In Kenya's Arid and Semi-Arid Lands, Maasai pastoralist children face a learning crisis hidden by enrolment statistics. Nationally, only 25% of Grade 4 learners can read a Grade 2 text. In our partner schools the baseline was 60% literacy proficiency, and most children entered Grade 1 with no early-learning foundation at all.
Three structural gaps drive this. First, the nearest ECCDE centre is often kilometres away across rangeland, so children arrive in primary school unprepared. Second, classrooms group children by age regardless of what they actually know, leaving struggling learners further behind every year. Third, schools have historically operated apart from the families and elders they serve, so learning stops at the school gate.
We built Tipat to address all three at once: an unbroken pathway from age 3 through Grade 4, anchored in community-run ECCDE centres and continued through TaRL remedial classes, with parents, Boards of Management and elders carrying the model alongside teachers.
Tipat is a single learning pathway delivered through 11 community-anchored ECCDE centres feeding into 10 partner primary schools across Mashuuru Sub-County.
The early years (ages 3–6): ECCDE centres run Play Group, PP1 and PP2 classes with locally trained teachers, daily porridge programmes sustained by parent contributions, and weekly mentorship for educators. Six centres are community-built; five are co-located with primary schools to ease the transition. Parents and centre committees co-govern.

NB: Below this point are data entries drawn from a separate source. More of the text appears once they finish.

crystal; space group; case; observed; functional; result
ZrTi3Si3Ge; Pm; -2.4% biaxial strain in the (001) plane; -; DFT-r2SCAN; "maximum first-shell bond length around zirconium 2.949 Å; strain perpendicular to the (001) plane 2.221 %"
Ta2V3CN4; Amm2; -; -; DFT-PBEsol; average volume per atom 9.4 A^3/atom
Cs₂RbAgF₆; Fm3̄m; -; -; DFT-PBEsol; DOS near EF (about ±0.2 eV) 0.971 states/eV per atom
Cu2In2S3Se; C2; -; -; PET-MAD-S 1.6+D3(BJ) (machine-learned potential); average volume per atom 21.6 A^3/atom
HfSiO4; I41/amd; +2.4% uniaxial strain along [100]; unstrained HfSiO4 (I41/amd): volume = 10.73 Å³/atom (diffraction); DFT-PBE; average volume per atom 11.2 A^3/atom
Na₄BN₂Cl; P4/mmm; with the lattice vectors of Cu₄BN₂Cl; -; DFT-PBE; calculated minimum vertical band gap 0.453 eV
PbTiO₃; R3m; under uniaxial strain of +2% in the [0001] direction; -; MACE-MPA-0 (machine-learned potential); "ΔE vs. the undeformed cell 2.569 meV/atom; uniaxial stress (+ tensile, − compressive) 3.111 GPa"
Sb₂S₃; -; two-dimensional structure, uniaxially strained by -0.8% along a shortest lattice vector; -; HSE06@PBE; E_vac − E_CBM 4.95 eV
BaB₆; Pm3̄m; -; -; PET-OMAD-S+D3(BJ) (machine-learned potential); lowest ω_opt(Γ) (< 0 if imaginary) 240.8 1/cm
Ho2Mn3Pd3; P63/mmc; -; -; DFT-PBE; average volume per atom 17.4 A^3/atom
ordered WS₁.₅Se₀.₅; Cm; at a pressure of 4 GPa; -; DFT-PBE; calculated minimum vertical band gap 1.449 eV
ordered CrI₀.₅Br₂.₅; -; two-dimensional structure; -; HSEsol; calculated electronic band gap 2.76 eV
wurtzite GaN; P6₃mc; at a pressure of 4 GPa; GaN (2H, P63mc) at ambient pressure: band gap = 3.4 eV; GW (G₀W₀@PBE); calculated electronic band gap 3.09 eV
NiGe₂; Cmce; ε_biax = +2% in the (001) plane, all other strains zero; -; DFT-r2SCAN; "mean nearest-neighbour (NN) spacing 2.509 Å; shortest center-to-vertex distance in the Ge coordination polyhedron 2.509 Å; maximum first-shell bond length around germanium 3.113 Å"
Ta2VC3; Immm; -1.2% biaxial strain in the (001) plane; -; DFT-r2SCAN; "maximum first-shell bond length around vanadium 2.167 Å; strain perpendicular to the (001) plane 0.769 %"
Bi4Mn3FeO12; R3; -; -; PBE+U; total magnetic moment per atom 0.35 Bohr magnetons per atom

DFT results

* In<sub>3</sub>AsSe<sub>6</sub> (space group P-1), arsenic-on-indium antisite (As<sub>In</sub>), 2i site at (0.35, 0.64, 0.64), under the growth conditions most favorable for the defect: r2SCAN+rVV10 with HSE06 band edges formation energy ΔE<sub>f</sub> with the Fermi level at the center of the bandgap 0.17 eV
* DyAs (space group Fm-3m), neutral As vacancy, As-rich: r²SCAN formation energy before relaxation 3.83 eV
* CaPd<sub>2</sub>F<sub>11</sub> (space group I4/mcm), (112) surface, F termination above 2 F, 2 F and Pd: r²SCAN (remark: The work function lies outside the usual range, so it may be wrong) vertical relaxation of surface fluorine (negative towards the centre of the slab) 0.32 angstrom
* YbAu2Si2 (space group I4/mmm), (101) surface, ending in half a plane of Yb over Au: r²SCAN vertical relaxation of surface ytterbium (negative towards the centre of the slab) -0.34 angstrom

Computed values

1. CdZn3O4 [Pmn2_1, #31], substitutional Cu impurity at the Cd site, 1 in 4: PET-OMat-S (machine-learned potential) energy of substitution 1.73 eV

Simulation summary

Within HSE06, KLiCoCl4 (P21/m) is found to have a theoretical band gap E_g of 4.6 eV.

{"compound": "W2MoSi6", "space_group": "C222", "system": "(001) surface, 6.6 Å film", "method": "DFT-LDA", "work function φ [eV]": 4.56}
{"compound": "B20 nickel monosilicide", "space_group": "P2₁3", "system": "(001) slab, 11.2 Å film", "method": "r²SCAN+rVV10", "work function φ [eV]": 4.83, "measured": "NiSi (Pnma): work function = 4.82 eV"}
DFT results

Formula & Space group & Method & Result \\
\hline
NiPt & Pmmm & r²SCAN & unsigned on-site spin magnetic moment (Ni, w/ SOC) 0.92 μ_B; unsigned on-site spin magnetic moment (Pt, w/ SOC) 0.35 μ_B; total ms (with SOC) 1.19 μB per formula unit \\
Cs₄In₃PuBr₁₂ & Im-3m & r2SCAN+rVV10 & unsigned on-site spin magnetic moment (Pu, w/ SOC) 4.63 μ_B; total ms (with SOC) 4.92 μB per formula unit \\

## Cu5SnSb (space group P4/mmm)
LDA results
density of states within about 0.2 eV of the Fermi level: 0.271 states/eV per atom

## SnAgSb (space group P4/nmm)
HSE06 results
density of states within about 0.2 eV of the Fermi level: 0.273 states/eV per atom

## Ga2MgTi (space group P4/mmm)
AM05 results
density of states within about 0.2 eV of the Fermi level: 0.370 states/eV per atom
mean Fermi velocity: 5.310 10⁵ m/s

## SrGeO3 (strontium germanate) (space group Pm-3m)
rev-vdW-DF2 results
density of states within about 0.2 eV of the Fermi level: 0.056 states/eV per atom

## Ca2Cu2Sn (space group Cmmm), on the lattice of Y2Cu2Sn
LDA results
density of states within about 0.2 eV of the Fermi level: 0.505 states/eV per atom

## Ba2InOSr (space group P4/mmm)
HSE06 results
density of states within about 0.2 eV of the Fermi level: 0.554 states/eV per atom

## InSb2Sn (space group Cmmm), cell parameters taken from AuSnSb2
HSE06 results
density of states within about 0.2 eV of the Fermi level: 0.431 states/eV per atom

## Hf2N3W (space group Immm)
PBEsol results
density of states within about 0.2 eV of the Fermi level: 0.361 states/eV per atom

## InOSc2Ti (space group P4/mmm), cell parameters taken from Sc2TiAlO
r2SCAN+D3(BJ) results
density of states within about 0.2 eV of the Fermi level: 0.651 states/eV per atom
spin polarisation near the Fermi level: 10.40 %
largest spin moment on one atom: 0.648 μB

## Cu2FePd (space group P4mm)
r²SCAN results
density of states within about 0.2 eV of the Fermi level: 0.490 states/eV per atom
mean Fermi velocity: 5.071 10⁵ m/s
spin polarisation near the Fermi level: -45.42 %
largest spin moment on one atom: 3.180 μB

## Li3Ru (space group P6_3/mmc)
SOGGA results
density of states within about 0.2 eV of the Fermi level: 0.899 states/eV per atom
spin polarisation near the Fermi level: -37.33 %
largest spin moment on one atom: 0.650 μB

## ScW2B4 (space group Immm)
PBEsol results
density of states within about 0.2 eV of the Fermi level: 0.204 states/eV per atom
shear modulus (Hill average): 240.0 GPa
Young's modulus (Hill average): 566.9 GPa
Poisson's ratio (Hill average): 0.181
longitudinal speed of sound in a polycrystal: 7.492 km/s
transverse speed of sound in a polycrystal: 4.676 km/s

## Ca3GaZn2 (space group P4/mmm), +0.5% isotropic strain within the (100) plane
HSE06 results
density of states within about 0.2 eV of the Fermi level: 0.495 states/eV per atom
energy relative to the unstrained cell: 0.229 meV/atom
mean in-plane stress, positive in tension: 0.285 GPa

## MgGaP (space group P4/nmm)
r2SCAN+rVV10 results
density of states within about 0.2 eV of the Fermi level: 0.358 states/eV per atom

## Ru2PtNi (space group P4mm)
r²SCAN results
density of states within about 0.2 eV of the Fermi level: 1.176 states/eV per atom
mean Fermi velocity: 3.943 10⁵ m/s
Drude plasma energy (mean over directions): 6.959 eV
Drude plasma energy (in the basal plane): 7.452 eV
Drude plasma energy (along c): 5.850 eV
resistivity times mean free path, ρλ (mean over directions): 5.086 10⁻¹⁶ Ω m²

## Al4SrY (space group F-43m), +0.5% isotropic strain within the (110) plane
HSE12s+SOC results
density of states within about 0.2 eV of the Fermi level: 0.477 states/eV per atom
energy relative to the unstrained cell: 0.500 meV/atom
mean in-plane stress, positive in tension: 0.750 GPa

With DFT-LDA, we obtain for a bismuth substitutional on platinum (Bi_{Pt}) (next to 1 S, 1 Se and 4 Te) in Pt4SSe4Te3 (P1) (site fraction 1/8) a mean density of states in a window of roughly ±0.4 eV centred on EF of 0.347 states/eV per atom.
Calculations on the neutral copper vacancy (V_{Cu}) in MoCuAl4 (I4/mmm) (24-atom simulation cell) with MVS yield a mean density of states in a window of roughly ±0.4 eV centred on EF of 0.146 states/eV per atom.
Calculations on a neutral Al vacancy in Zr2V3Al (R-3m) (24-atom cell) with DFT (r2SCAN) yield a mean density of states in a window of roughly ±0.4 eV centred on EF of 1.555 states/eV per atom.
Calculations on Mg2LaAg (F-43m) with SOGGA yield a mean density of states in a window of roughly ±0.4 eV centred on EF of 0.560 states/eV per atom.
With HISS, we obtain for the neutral aluminum vacancy (V_{Al}) (12-fold site) in Ca2PdCuAl4 (Amm2) (32-atom simulation cell) a mean density of states in a window of roughly ±0.4 eV centred on EF of 0.343 states/eV per atom.
With SCAN+rVV10, we obtain for a neutral germanium antisite on the titanium site (Ge_{Ti}) in HfTiGe (P4/nmm) (24-atom simulation cell) a mean density of states in a window of roughly ±0.4 eV centred on EF of 0.623 states/eV per atom.
With GAM, we obtain for FeNi4Zn3 (P4/mmm) a mean density of states in a window of roughly ±0.4 eV centred on EF of 0.524 states/eV per atom, an electron spin polarization in an energy window around EF of -34.24 % and a maximum spin magnetic moment on a single atom of 2.945 Bohr magnetons.
With rev-vdW-DF2, we obtain for Nb4InGaC2 (P-6m2) a mean density of states in a window of roughly ±0.4 eV centred on EF of 0.425 states/eV per atom.
With hybrid DFT (HSE06), we obtain for Ni4Cu4Zn (I4/mmm) a mean density of states in a window of roughly ±0.4 eV centred on EF of 0.488 states/eV per atom.
With DFT (PBEsol), we obtain for LaCdInGaAl4 (P4mm) a mean density of states in a window of roughly ±0.4 eV centred on EF of 0.374 states/eV per atom.
With WC, we obtain for a bismuth substitutional on titanium (Bi_{Ti}) (site 2 of 5) in Ti5V3Al2N6 (P3m1) (5% Bi doping) a mean density of states in a window of roughly ±0.4 eV centred on EF of 0.526 states/eV per atom.
With DFT (r2SCAN), we obtain for a titanium substitutional on niobium (Ti_{Nb}) in NbVMo6 (P4/mmm) (site fraction 1/4) a mean density of states in a window of roughly ±0.4 eV centred on EF of 0.541 states/eV per atom.
Calculations on a neutral Mg-on-Ni antisite in Mg5Ni (P-62m) (36-atom cell) with MN12-SX yield a mean density of states in a window of roughly ±0.4 eV centred on EF of 0.321 states/eV per atom.
Calculations on the neutral magnesium vacancy (V_{Mg}) (site 2 of 7) in Mg14NiSn (Amm2) (32-atom simulation cell) with TM yield a mean density of states in a window of roughly ±0.4 eV centred on EF of 0.410 states/eV per atom.
With DFT (r2SCAN), we obtain for an iron substitutional on manganese (Fe_{Mn}) in Mn2Ni5Si (Pbam) (site fraction 1/8) a mean density of states in a window of roughly ±0.4 eV centred on EF of 0.456 states/eV per atom, an electron spin polarization in an energy window around EF of -17.03 %, a total magnetic moment per cell of 40.75 Bohr magnetons and a maximum spin magnetic moment on a single atom of 3.726 Bohr magnetons.
With hybrid DFT (HSE06), we obtain for the neutral rhodium vacancy (V_{Rh}) in Sc2Rh6B (Fm-3m) (36-atom simulation cell) a mean density of states in a window of roughly ±0.4 eV centred on EF of 0.551 states/eV per atom.
With DFT (PBEsol), we obtain for tetrapalladium sulfide (Pd4S) (P-421c) a mean density of states in a window of roughly ±0.4 eV centred on EF of 0.593 states/eV per atom, a Hill-averaged shear modulus GH of 47.93 GPa, a Young's modulus (Voigt–Reuss–Hill average) of 132.1 GPa, a second-order elastic constant C11 of 265.6 GPa, a second-order elastic constant C12 of 133.1 GPa and a second-order elastic constant C13 of 147.9 GPa.
Calculations on the neutral aluminum vacancy (V_{Al}) (13-fold site) in Ir3PtAl4 (P4/mmm) (32-atom simulation cell) with TPSS yield a mean density of states in a window of roughly ±0.4 eV centred on EF of 0.253 states/eV per atom.
Calculations on Cd4Pt4SiGe3 (Pm) with DFT (PBEsol) yield a mean density of states in a window of roughly ±0.4 eV centred on EF of 0.321 states/eV per atom and an excess enthalpy over a mechanical mixture of Pnma CdPtSi and Pnma CdPtGe of -1.331 meV per atom.
Calculations on NbMo2CrC2 (P3m1) with DFT-LDA (remark: doubtful: the average over energy may be far from the value at the Fermi level itself, and can even change the other way) yield a mean density of states in a window of roughly ±0.4 eV centred on EF of 0.600 states/eV per atom.
With vdW-DF3-opt1, we obtain for a zinc substitutional on gallium (Zn_{Ga}) in ScIrGa (Pnma) (site fraction 1/8) a mean density of states in a window of roughly ±0.4 eV centred on EF of 0.550 states/eV per atom.
With vdW-DF-cx, we obtain for TiWNiCu (P4mm) (remark: doubtful: the average over energy may be far from the value at the Fermi level itself, and can even change the other way) a mean density of states in a window of roughly ±0.4 eV centred on EF of 0.919 states/eV per atom.
With r2SCAN+SOC, we obtain for RuCoAl2 (Pmm2) a mean density of states in a window of roughly ±0.4 eV centred on EF of 0.539 states/eV per atom.
Calculations on the neutral selenium vacancy (V_{Se}) (site 2 of 2) in FeCo2NiSe6 (R3) (30-atom simulation cell) with DFT (r2SCAN) yield a mean density of states in a window of roughly ±0.4 eV centred on EF of 0.515 states/eV per atom, an electron spin polarization in an energy window around EF of 7.84 %, a total magnetic moment per cell of 10.63 Bohr magnetons and a maximum spin magnetic moment on a single atom of 2.783 Bohr magnetons.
{"formula": "Ni2 Sn1 Zr1", "sg": "Fm-3m, no. 225", "case": "r2SCAN-relaxed structure", "xc": "r2SCAN + spin-orbit coupling + Boltzmann transport with a constant mean free path", "remark": "not checked against measurements", "transverse orbital magnetoresistance Δρ/ρ (averaged over three axes, with field times mean free path at 100 T nm) [%]": 0.58, "transverse orbital magnetoresistance Δρ/ρ (averaged over three axes, with field times mean free path at 1000 T nm) [%]": 38, "longitudinal orbital magnetoresistance Δρ/ρ (averaged over three axes, with field times mean free path at 100 T nm) [%]": 0.12, "longitudinal orbital magnetoresistance Δρ/ρ (averaged over three axes, with field times mean free path at 1000 T nm) [%]": 2.6}
{"formula": "reaction HCl + Ga(OH)2(SbH2)(H2O) → GaCl(OH)2(H2O) + SbH3 in aqueous solution", "case": "solutes in molecular (undissociated) form, 1 M in pure water, implicit solvation only", "xc": "ωB97M-V/C-PCM//B3LYP-D4", "remark": "checked against only a few measurements", "Gibbs energy of reaction at 25 °C [kJ/mol]": -61.9}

Calculated properties

When a (10-10)-oriented surface of AlGeO3 (space group P-31m) (16.8 Å slab) is calculated with LAK, the IP is 6.99 eV. We ran HISS on a (100)-oriented surface of Br2Cl4Rb2Ti (space group I4/mmm) (14.3 Å slab) and found that its IP is 8.05 eV. When a (100)-oriented surface of I5KRb4 (space group I4/mmm) (10.2 Å slab) is calculated with N12, the IP is 4.98 eV. When a (101)-oriented surface of GeSY (space group P4/nmm) (6.9 Å slab) is calculated with LDA, the IP is 5.14 eV.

The foundational years (Grades 2–4): the same children continue into Teaching at the Right Level remedial classes — an evidence-based methodology that groups learners by what they can actually read, not by age or grade. Teachers deliver targeted instruction in cohorts; reading clubs and mentorship reinforce daily practice.
Evidence from 2025: 382 children enrolled across ECCDE centres; 2,400 learners assessed through TaRL; 75% progressed at least one literacy level; overall proficiency rose from 60% to 65%; 33 teachers now use TaRL independently across all 10 partner schools.
Over the last two years Tipat has scaled across Mashuuru Sub-County, growing from a small pilot to a network of 11 ECCDE centres and 10 primary schools reaching 2,782 learners directly each year. Six community-built ECCDE centres came online with parents preparing daily porridge from local contributions — a sustainability signal as much as a nutrition one. 33 teachers across our 10 partner schools now run TaRL classes without external facilitation, and 8 Boards of Management have taken on School Improvement Plan oversight.
Over the next two to three years we are scaling Tipat in two ways. Geographically, we are extending into Narok and Samburu Counties, working with pastoralist communities facing the same structural barriers. Programmatically, we are deepening the early-years end of the pathway — strengthening playgroups for ages 3–4, formalising the ECCDE-to-primary handover, and codifying our parent and Board of Management engagement model so other organisations working in ASAL contexts can adopt it.